Fully and carefully define the new term "static scan rate"?

> Note:
>   - I think this concept can be used for enhancing softlimit, too.
>     But need more study.
> 
>
> ...
>
> +		total_scan += nr[l];
> +	}
> +	/*
> +	 * Asynchronous reclaim for memcg uses static scan rate for avoiding
> +	 * too much cpu consumption in a memcg.
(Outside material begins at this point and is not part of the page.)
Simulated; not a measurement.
{"formula": "AgZn3InS5", "space_group": "P1", "property": "surface energy and band edges", "of": {"face": "(0 3 -1)", "terminations": ["AgZn3InS5, with AgZn3InS5 at 1.96 Å beneath it as cut", "AgZn3InS5, with AgZn3InS5 at 1.96 Å beneath it as cut"]}, "method": {"name": "r²SCAN on a slab", "program": "dft"}, "notes": ["The slab's two sides end in the same planes, but their atoms may lie differently, so its energy and stress are their means, and any pair of numbers has one for each.", "The slab is bare and stoichiometric. A learned potential (PET-OMat) chose its cut.", "The remaining notes are on the crystal's structure and ground state.", "r²SCAN puts Cu's and Ag's filled d levels too high, so such a compound's gap is typically 0.6 to 1.1 eV too narrow, and can close."], "caution": "Some of these results are doubtful; see the notes after them.", "values": {"mean_surface_energy_J_per_m2": null, "ionisation_energy_eV": null, "electron_affinity_eV": null}, "structure": {"cell": {"a": 6.433, "b": 6.788, "c": 10.397, "alpha": 70.84, "beta": 89.95, "gamma": 89.91}, "sites": [["Ag", "1a", 0, 0, 0], ["Ag", "1a", 0.498, 0.5224, 0.6046], ["Zn", "1a", 0.0013, 0.1942, 0.5921], ["Zn", "1a", 0.4951, 0.9396, 0.7926], ["Zn", "1a", 0.4966, 0.3366, 0.0077], ["Zn", "1a", 0.496, 0.1272, 0.4069], ["Zn", "1a", 0.9893, 0.3921, 0.2111], ["Zn", "1a", 0.9945, 0.8012, 0.4052], ["In", "1a", 0.4966, 0.7371, 0.1987], ["In", "1a", 0.9962, 0.603, 0.803], ["S", "1a", 0.3585, 0.8151, 0.3969], ["S", "1a", 0.3602, 0.1768, 0.5982], ["S", "1a", 0.3605, 0.3867, 0.2072], ["S", "1a", 0.3802, 0.6019, 0.8181], ["S", "1a", 0.3932, 0.0177, 0.9891], ["S", "1a", 0.8579, 0.9498, 0.785], ["S", "1a", 0.8591, 0.3456, 0.0143], ["S", "1a", 0.8622, 0.1266, 0.4004], ["S", "1a", 0.8807, 0.7168, 0.2165], ["S", "1a", 0.8926, 0.5239, 0.596]], "relaxed_in": "r²SCAN", "starting_structure": "a calculated one from the Materials Project", "slab": {"atoms": 180, "thickness_A": 17.6, "surface_cell": {"a": 6.43, "b": 34.03, "gamma": 90.1}}}, "ground_state": {"method": "r²SCAN", "program": "dft", "energy_above_hull_meV_per_atom": 15, "magnetic_order": "none"}, "notes_on_the_results": {"notes": ["As cut, the slab has an electric field inside, from a polar cut or from charge that passes between its sides, and it wasn't relaxed. Another termination of this face needn't have one. Such a field tilts a slab's levels, and makes its energy depend on its thickness. So its figures are unreliable, and none is given as a value.", "The cut breaks 5.5 Zn–S (2.30 to 2.40 Å), 1.8 Ag–S (2.53 to 2.57 Å) and 1.8 In–S (2.46 to 2.51 Å) bonds per nm², for the two new faces together."], "on_the_method": {"known_error": "None applies, since it gives no value."}}, "run_times": {"this_property": ["The learned potential PET-OMat, first guess at the structure, which DFT may not use (20 atoms): 9 s on 4 vCPUs (Intel Xeon).", "The learned potential PET-OMat, screening and relaxations of candidate slabs, 6 runs (at most 128 atoms): from 60 s (1 face) to 9.8 min (19 faces) on 16 vCPUs, summing to 18 min.", "r²SCAN single point, 27 runs: from 15 s (20 atoms, 36 k-points) to 9.8 min (100 atoms, 36 k-points, cell with vacuum) on 16 vCPUs (AMD EPYC), summing to 66 min.", "r²SCAN single point, 2 runs (20 atoms, 32 k-points): 22 to 39 s each on 4 vCPUs (Intel Xeon 6975P-C).", "r²SCAN single point, 2 runs (180 atoms, 18 k-points, cell with vacuum): 8.4 to 10 min each on 32 vCPUs (AMD EPYC).", "r²SCAN relaxation in a fixed cell, 2 runs (3 k-points, cell with vacuum, 5 steps): 61 s (80 atoms) and 98 s (120 atoms) on 16 vCPUs (AMD EPYC).", "r²SCAN single point with band energies (120 atoms, 8 k-points, bands at 11 k-points, cell with vacuum): 5.3 min on 16 vCPUs (AMD EPYC).", "r²SCAN single point with band energies, 2 runs (20 atoms, bands at 1 k-point): 22 s (18 k-points) and 26 s (24 k-points) on 4 vCPUs (AMD EPYC).", "HSE06 single point (20 atoms, 24 k-points): 32 s on 32 vCPUs (Intel Xeon).", "HSE06 single point (80 atoms, 2 k-points, cell with vacuum): 33 min on 16 vCPUs (AMD EPYC).", "Together these used 44 vCPU-hours.", "These runs were for 11 cuts of its faces together."]}}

Adjust the scan count to fit
> +	 * into scan_limit.
> +	 */
> +	if (total_scan > sc->scan_limit) {
> +		for_each_evictable_lru(l) {
> +			if (!nr[l] < SWAP_CLUSTER_MAX)

That statement doesn't do what you think it does!

> +				continue;
> +			nr[l] = div64_u64(nr[l] * sc->scan_limit, total_scan);
> +			nr[l] = max((unsigned long)SWAP_CLUSTER_MAX, nr[l]);
> +		}
>  	}

This gets included in CONFIG_CGROUP_MEM_RES_CTLR=n kernels.  Needlessly?

It also has the potential to affect non-memcg behaviour at runtime.

>  }
>  
> @@ -1938,6 +1955,11 @@ restart:
>  		 */
>  		if (nr_reclaimed >= nr_to_reclaim && priority < DEF_PRIORITY)
>  			break;
> +		/*
> +		 * static scan rate memory reclaim ?

I still don't know what "static scan rate" means :(

> +		 */
> +		if (sc->nr_scanned > sc->scan_limit)
> +			break;
>  	}
>  	sc->nr_reclaimed += nr_reclaimed;
>  
>
> ...
>
> +static void shrink_mem_cgroup_node(int nid,
> +		int priority, struct scan_control *sc)
> +{
> +	unsigned long this_scanned = 0;
> +	unsigned long this_reclaimed = 0;
> +	int i;
> +
> +	for (i = 0; i < NODE_DATA(nid)->nr_zones; i++) {
> +		struct zone *zone = NODE_DATA(nid)->node_zones + i;
> +
> +		if (!populated_zone(zone))
> +			continue;
> +		if (!mem_cgroup_zone_reclaimable_pages(sc->mem_cgroup, nid, i))
> +			continue;
> +		/* If recent scan didn't go good, do writepate */
> +		sc->nr_scanned = 0;
> +		sc->nr_reclaimed = 0;
> +		shrink_zone(priority, zone, sc);
> +		this_scanned += sc->nr_scanned;
> +		this_reclaimed += sc->nr_reclaimed;
> +		if (this_reclaimed >= sc->nr_to_reclaim)
> +			break;
> +		if (sc->scan_limit < this_scanned)
> +			break;
> +		if (need_resched())
> +			break;

Whoa!  Explain?

> +	}
> +	sc->nr_scanned = this_scanned;
> +	sc->nr_reclaimed = this_reclaimed;
> +	return;
> +}
> +
> +#define MEMCG_ASYNCSCAN_LIMIT		(2048)

Needs documentation.  What happens if I set it to 1024?

> +bool mem_cgroup_shrink_static_scan(struct mem_cgroup *mem, long required)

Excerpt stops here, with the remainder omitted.